### Exercise
According to the blog post on speeding up C++ compilation, into how many steps does the overview divide the compilation of a C++ binary, and what are they called?

### Reading passage
##############################

The Little Things is a new series of posts based on Locksley's internal training sessions. Often the contents are either proprietary (e.g. the inner workings of specific master key platforms) or not generally interesting (e.g. our internal libraries and tooling), but sometimes the contents are suitable for a wider audience, in which case I want to share them.


This post will be about some source-level techniques for speeding up C++ compilation, and their (dis)advantages. It will not talk about things external to C++, such as buying better hardware, using a better build system, or using smarter linker[1]. It will also not talk about the tooling that can find compilation bottlenecks, as that will be a subject of a later post.

Overview of C++ compilation model

I will start with a quick overview of the C++ compilation model, to provide context for some of the tricks I will show later. Note that this overview will be very coarse, if you want a detailed look at the subtleties of the 9 phase compilation model defined in the C++ standard, look elsewhere.

We will consider the compilation of C++ binary to happen in 3 steps:

  1. Preprocessing
  2. Compilation
  3. Linking

Preprocessing

The first step is preprocessing. During it, the preprocessor takes a .cpp file and parses it, looking for preprocessor directives, such as #include, #define, #ifdef, etc.

##############################

### Entries shown
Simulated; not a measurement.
{"formula": "CsAlMo2O8", "space_group": "P-3m1", "property": "Seebeck coefficient against doping and temperature", "of": {"carriers": "holes"}, "method": {"name": "Boltzmann equation at a constant relaxation time, on HSE06's bands with spin–orbit coupling, as our own script fitted them to its levels and r²SCAN's", "program": "The DFT code and BoltzTraP2 26.3.1", "known_error": "In our only tests with gaps over 1 eV in r²SCAN, on three oxides and TiCoSb, whose gaps reach 2.2 eV, it fell short of all 14 measured coefficients, typically by a third."}, "notes": ["BoltzTraP2 interpolated the bands from 39 k-points that symmetry leaves distinct, and misses further points near the edges by about 2 meV.", "Each mass is that of one parabolic band with as many holes and the same conductivity or Seebeck coefficient.", "While one sign of carrier conducts, the coefficient depends on how the relaxation time changes with energy, and not on its length. The second set of values has scattering in proportion to the density of states, which in doped crystals missed measurements by more, nearly always falling short, and sometimes had the wrong sign.", "Doping only moves the Fermi level in the static crystal's bands, which is crude at 10²¹ per cm³. Phonon drag and polarons are left out, and whether the crystal can be so doped or so heated isn't calculated.", "The remaining notes are on the crystal's structure and ground state.", "In a wide-gap oxide of Ti, V, Nb, Ta, Mo or W, the gap in r²SCAN is typically 0 to 15% below the measured edge of absorption, by our tests."], "caution": "Some of these results are doubtful; see the notes after them.", "values": {"net_doping_per_cm3": [1e+18, 1e+19, 1e+20, 1e+21], "seebeck_coefficient_microvolt_per_K": {"300 K": [650, 451, 252, 83], "600 K": [741, 543, 347, 169], "900 K": [810, 612, 414, 227]}, "seebeck_coefficient_with_scattering_by_density_of_states_microvolt_per_K": {"300 K": [633, 435, 233, 14], "600 K": [683, 484, 285, 88], "900 K": [738, 540, 342, 150]}, "seebeck_coefficient_by_axis_microvolt_per_K": {"a": {"300 K": [648, 449, 250, 76], "600 K": [735, 537, 340, 162], "900 K": [805, 607, 410, 224]}, "c": {"300 K": [996, 797, 588, 274], "600 K": [887, 689, 487, 262], "900 K": [876, 677, 478, 271]}}, "conductivity_over_relaxation_time_1e18_per_ohm_m_s": {"300 K": [0.01, 0.1, 0.99, 8.1], "600 K": [0.0074, 0.074, 0.72, 6.1], "900 K": [0.0054, 0.054, 0.54, 4.8]}, "conductivity_over_relaxation_time_by_axis_1e18_per_ohm_m_s": {"a": {"300 K": [0.015, 0.15, 1.5, 12], "600 K": [0.011, 0.11, 1.0, 8.5], "900 K": [0.0076, 0.076, 0.75, 6.7]}, "c": {"300 K": [0.00017, 0.0018, 0.021, 0.95], "600 K": [0.00091, 0.0091, 0.095, 1.2], "900 K": [0.0011, 0.011, 0.11, 1.2]}}, "fermi_level_below_the_valence_band_top_eV": {"300 K": [-0.15, -0.09, -0.02, 0.08], "600 K": [-0.34, -0.22, -0.1, 0.04], "900 K": [-0.57, -0.39, -0.21, -0.02]}, "conductivity_mass_in_electron_masses": {"300 K": [2.8, 2.8, 2.8, 3.5], "600 K": [3.8, 3.8, 3.9, 4.6], "900 K": [5.2, 5.2, 5.3, 5.8]}, "seebeck_mass_in_electron_masses": {"300 K": [3.4, 3.3, 3.2, 2.9], "600 K": [3.4, 3.4, 3.4, 3.6], "900 K": [3.9, 3.9, 3.9, 4.0]}, "highest_power_factor_over_relaxation_time_1e10_W_per_m_K2_s": {"300 K": 7.4, "600 K": 17, "900 K": 25}, "doping_at_that_power_factor_per_cm3": {"300 K": 3e+20, "600 K": 1e+21, "900 K": 1e+21}, "seebeck_coefficient_at_that_power_factor_microvolt_per_K": {"300 K": 173, "600 K": 169, "900 K": 227}, "gap_of_these_bands_eV": 5.42}, "structure": {"cell": {"a": 5.579, "c": 8.07}, "sites": [["Cs", "1a", 0, 0, 0], ["Al", "1b", 0, 0, 0.5], ["Mo", "2d", "1/3", "2/3", 0.2957], ["O", "2d", "1/3", "2/3", 0.0821], ["O", "6i", 0.1584, 0.8416, 0.3629]], "relaxed_in": "r²SCAN", "starting_structure": "a measured one from the Crystallography Open Database"}, "ground_state": {"method": "r²SCAN", "program": "dft", "energy_above_hull_meV_per_atom": 0, "magnetic_order": "none"}, "notes_on_the_results": {"notes": ["The bands are r²SCAN's, corrected by a fit to HSE06's own levels at 35 k-points. Near the edges the fit misses a point that is left out of it by about 2 meV, on average.", "The bands have a gap of 5.42 eV, against a gap of 4.36 eV in r²SCAN with spin–orbit coupling.", "Within 0.3 eV of their top, the valence bands have maxima at Γ (one valley), at M (3 valleys, 0.12 eV lower), at A (one valley, 0.20 eV lower), at A (one valley, 0.22 eV lower) and further off at other points. Valleys with a barrier of under 15 meV between them count as one.", "The values without an axis are for grains of all orientations side by side. It can conduct under 5% as well along c as it does at best, so the coefficient there is of little use.", "The highest power factor is sought among the dopings of 10¹⁷ to 10²¹ per cm³ that give the coefficient the carriers' own sign, and leave the Fermi level within 0.5 eV of the gap. At 600 and 900 K it is still rising at one of those limits."]}, "run_times": {"this_property": ["r²SCAN+SOC single point with band energies, 4 runs (12 atoms, 48 k-points): from 7 s (bands at 6 k-points) to 14 s (bands at 24 k-points) on 16 vCPUs (AMD EPYC), summing to 41 s.", "Gaussian-process model of a hybrid's correction to the bands, 3 runs: 1 to 2 s each on 4 vCPUs, summing to 5 s.", "HSE06+SOC single point with band energies, 2 runs (12 atoms, 18 k-points, light settings): 50 s (bands at 4 k-points) and 2.3 min (bands at 25 k-points) on 16 vCPUs (AMD EPYC).", "BoltzTraP2, band interpolation and Boltzmann transport (12 atoms, 12 bands, 39 irreducible k-points): 5 s on 4 vCPUs (AMD EPYC).", "BoltzTraP2, band interpolation and search for valleys (12 atoms, 12 bands, 39 irreducible k-points): 2 s on 4 vCPUs (AMD EPYC).", "Together these used 62 vCPU-minutes."]}}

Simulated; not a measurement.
{"formula": "Zn2MoO4(SeO3)", "space_group": "P2_1", "property": "relaxed structure and ground state", "method": {"name": "LDA", "program": "dft", "in_general": "The crystal is relaxed with density functional theory in a plane-wave PAW code, using LDA, the local density approximation, with spin. DFT starts from a learned potential's guess (PET-MAD or PET-OMat) where that lies near the starting structure, and from the starting structure too where the guess goes far. A few collinear magnetic orders are tried wherever a moment survives, and the relaxation keeps the starting symmetry unless such an order lowers it. All this is at 0 K, for perfectly ordered crystals, without zero-point energy, spin–orbit coupling, a Hubbard U or long-range dispersion forces.", "caveats": ["Its PAW files were made for PBE, and in tests two programs' LDA formation energies typically differed by 0.01 eV per atom, and by 0.02 in oxides."]}, "values": {"volume_Å3_per_atom": 13.06, "density_g_per_cm3": 4.83, "formation_energy_eV_per_atom": -1.722, "band_gap_eV": 3.59, "least_direct_gap_eV": 3.59, "magnetic_order": "none"}, "structure": {"cell": {"a": 5.077, "b": 8.112, "c": 7.061, "beta": 98.81}, "sites": [["Zn", "2a", 0.0271, 0, 0.268], ["Zn", "2a", 0.4409, 0.1818, 0.9896], ["Mo", "2a", 0.4315, 0.6706, 0.4888], ["Se", "2a", 0.0353, 0.8831, 0.874], ["O", "2a", 0.1691, 0.3486, 0.9552], ["O", "2a", 0.2062, 0.6997, 0.8701], ["O", "2a", 0.2269, 0.5113, 0.5512], ["O", "2a", 0.2488, 0.854, 0.4554], ["O", "2a", 0.2612, 0.9791, 0.0458], ["O", "2a", 0.2866, 0.1948, 0.3283], ["O", "2a", 0.4736, 0.1174, 0.7322]], "relaxed_in": "LDA", "starting_structure": "a measured one from the Crystallography Open Database", "before_relaxation": {"space_group": "P2_1", "cell": {"a": 5.181, "b": 8.324, "c": 7.154, "beta": 98.41}, "sites": [["Zn", "2a", 0.0326, 0, 0.2727], ["Zn", "2a", 0.4387, 0.1808, 0.9939], ["Mo", "2a", 0.4259, 0.6681, 0.4849], ["Se", "2a", 0.0429, 0.8792, 0.8822], ["O", "2a", 0.1622, 0.3446, 0.9532], ["O", "2a", 0.2018, 0.6987, 0.8757], ["O", "2a", 0.2207, 0.5145, 0.5447], ["O", "2a", 0.2507, 0.8475, 0.4551], ["O", "2a", 0.2667, 0.9731, 0.0444], ["O", "2a", 0.304, 0.1872, 0.3297], ["O", "2a", 0.4735, 0.1173, 0.7305]]}}, "measured": ["Measured at 293 K: a = 5.181 Å, b = 8.324 Å, c = 7.154 Å and β = 98.41° (Nguyen et al., Inorganic Chemistry, 2011; COD 4325286). The relaxed volume is 5.8% smaller. In the measured cell, the relaxed fractional coordinates put every atom within 0.10 Å of its measured place."], "notes_on_the_results": {"notes": ["Relaxed Zn₂MoO₄(SeO₃): space group P2_1, 22 atoms in the primitive cell, 13.06 Å³ per atom, 4.83 g/cm³", "Neighbours: Zn1 has 6 O at 1.95 to 2.15 Å. Zn2 has 5 O (3 at 1.92, 1 at 1.95 and 1 at 2.63 Å) [1 more O at 2.88 Å]. Mo has 4 O (1 at 1.75, 2 at 1.76 and 1 at 1.79 Å) [MoO₄ tetrahedron]. Se has 3 O (2 at 1.72 and 1 at 1.73 Å) [SeO₃ trigonal pyramid]. O1 and O5 have 1 Se at 1.72 to 1.73 Å and 2 Zn at 1.92 to 2.12 Å. O2 has 1 Se at 1.72 Å and 2 Zn at 1.92 and 2.15 Å. O3, O4 and O7 have 1 Mo at 1.75 to 1.76 Å and 1 Zn at 1.92 to 1.99 Å (Mo–O–Zn 132 to 148°). O6 has 1 Mo at 1.79 Å and 2 Zn at 2.06 and 2.63 Å. The shortest Zn–Mo distance is 3.31 Å and Zn–Zn 3.42 Å.", "Formation energy: −1.722 eV per atom, from hcp Zn (space group P6_3/mmc), bcc Mo (space group Im-3m), trigonal Se (space group P3_121) and O₂ molecules.", "Magnetism: no moments survive from a start with parallel spins.", "Band gap (LDA): 3.59 eV, direct, at Γ. The valence bands are as high at a point near k = (0, 0.2, 0), to within 0.01 eV. Here k is in the reciprocal axes of the conventional cell."]}, "run_times": {"this_calculation": ["The learned potential PET-MAD, first guess at the structure, which DFT may not use (22 atoms): 18 s on 4 vCPUs (AMD EPYC).", "LDA single point, 2 runs (22 atoms): 26 s (36 k-points, spin-polarised) and 26 s (144 k-points) on 4 vCPUs (AMD EPYC).", "LDA relaxation (22 atoms, 36 k-points, 7 steps): 23 s on 16 vCPUs (Intel Xeon).", "LDA single point with band energies (22 atoms, 36 k-points, bands at 112 k-points): 38 s on 16 vCPUs (AMD EPYC).", "LDA single point with band energies (22 atoms, 36 k-points, bands at 19 k-points): 21 s on 4 vCPUs (AMD EPYC).", "Together these used 22 vCPU-minutes."]}}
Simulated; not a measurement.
{"formula": "Rb2CoCl4", "space_group": "Pnma", "property": "orbital make-up of the electronic states", "method": {"name": "r²SCAN+U+rVV10 (U = 2.3 eV on Co), with Löwdin's projections of the states", "program": "our DFT code", "known_error": "In our tests on eleven compounds of Cr to Ni, VASP's U, which acts on other orbitals than our DFT code's, gave the d states 1 to 9 points more of the valence edge, in one made the lowest empty state another band's, and moved the d states' centre up by up to 0.4 eV and the anion's p down by up to 0.6 in the five where those were compared, while another choice of orbitals often changes a share by 10 to 60% of itself."}, "notes": ["Our DFT code projects the states on free atoms' orbitals, made orthogonal by Löwdin's method, and our own script averages over energy, so counts and shares are approximate.", "A shell's centre is the mean energy of the middle 80% of its filled states, over all its element's atoms, and its marks are the means around their 10% and 90% points. Its count includes its share of the bonds, so a formally empty shell has one too.", "Energies are from the valence-band top, and states are counted down to −12 eV, or −17 for Rb 4p and Cl 3p. A shell may have gaps between its marks, so its centre is a mean and needn't be a level. Weight in a distant band can pull a mark far out, and the centre too.", "The U lowers the filled states of the shell that it acts on and raises the empty ones, so these figures depend on its size.", "The shares of the highest filled and the lowest empty state are means over any states that are degenerate with them. Those within 0.3 eV can differ, since a flatter band nearby can outweigh that state.", "The rest of the states lies in shells that aren't named, such as most elements' outer s, or in no orbital, as between the atoms. Most metals' empty p shells aren't projected on, so their neighbours' counts and shares take in part of that weight.", "These states are calculated without spin–orbit coupling, which would split Rb 4p.", "The remaining notes are on the crystal's structure and ground state.", "In our tests on five chlorides and bromides, the gap in r²SCAN with a U was up to 1.5 eV too narrow.", "r²SCAN+U+rVV10 can choose the wrong magnetic order, or give one to a crystal that really has none."], "caution": "The crystal's structure or ground state is in some doubt; see the notes after the results.", "structure": {"cell": {"a": 9.251, "b": 7.089, "c": 12.514}, "sites": [["Rb", "4c", 0.0189, 0.25, 0.1742], ["Rb", "4c", 0.3724, 0.25, 0.9129], ["Co", "4c", 0.2746, 0.25, 0.5754], ["Cl", "4c", 0.0184, 0.25, 0.9086], ["Cl", "4c", 0.1839, 0.25, 0.4068], ["Cl", "8d", 0.1767, 0.5064, 0.6538]], "relaxed_in": "r²SCAN+U+rVV10 (U = 2.3 eV on Co)", "starting_structure": "a calculated one from the Materials Project"}, "values": {"filled_shells": {"Rb 4p": {"electrons_per_atom": 6.0, "centre_eV": -9.05, "lower_mark_eV": -9.3, "upper_mark_eV": -8.8}, "Co 3d": {"electrons_per_atom": 7.2, "centre_eV": -2.74, "lower_mark_eV": -4.5, "upper_mark_eV": -0.2}, "Cl 3p": {"electrons_per_atom": 5.7, "centre_eV": -1.68, "lower_mark_eV": -3.3, "upper_mark_eV": -0.6}}, "shares_within_0.3_eV_of_the_valence_band_top_percent": {"Cl 3p": 51, "Co 3d": 48, "the rest": 1}, "shares_within_0.3_eV_of_the_conduction_band_bottom_percent": {"Co 3d": 84, "Cl 3p": 10, "the rest": 6}, "shares_of_the_highest_filled_state_percent": {"Cl 3p": 52, "Co 3d": 47, "the rest": 1}, "shares_of_the_lowest_empty_state_percent": {"Co 3d": 83, "Cl 3p": 9, "the rest": 8}, "other_spins_edge_below_the_valence_band_top_eV": 0.07, "other_spins_edge_above_the_conduction_band_bottom_eV": 0.07, "top_and_bottom_have_opposite_spins": false}, "ground_state": {"method": "r²SCAN+U+rVV10", "program": "our DFT code", "energy_above_hull_meV_per_atom": 1, "magnetic_order": "ferrimagnetic", "kind_of_order_is_decided_in_this_method": false}, "notes_on_the_results": {"notes": ["The highest energy at which Rb 4p holds most of the states is −8.81 eV, and the next band begins 4.25 eV above that.", "The remaining notes are on the crystal's structure and ground state.", "The crystal's relaxation began in space group Pna2_1 with 28 atoms in the primitive cell, and ended within 0.03 Å of the higher symmetry of space group Pnma.", "The magnetic order is undecided, since the lowest states are too close to rank with confidence.", "The gap depends on the order: in r²SCAN+U+rVV10 and on the same k-points, another state, with opposed spins and no net moment, has a gap that is 0.07 eV wider.", "The electrons with a U may settle in several states, and this is the lowest that a search found in this cell."]}, "run_times": {"this_property": ["Our DFT code, r²SCAN+U+rVV10 single point with density of states (28 atoms, 36 k-points, 240-point k-mesh for the density of states, spin-polarised): 10 min on 16 vCPUs (AMD EPYC)."]}}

##############################

### Answer section
Three: preprocessing, compilation and linking.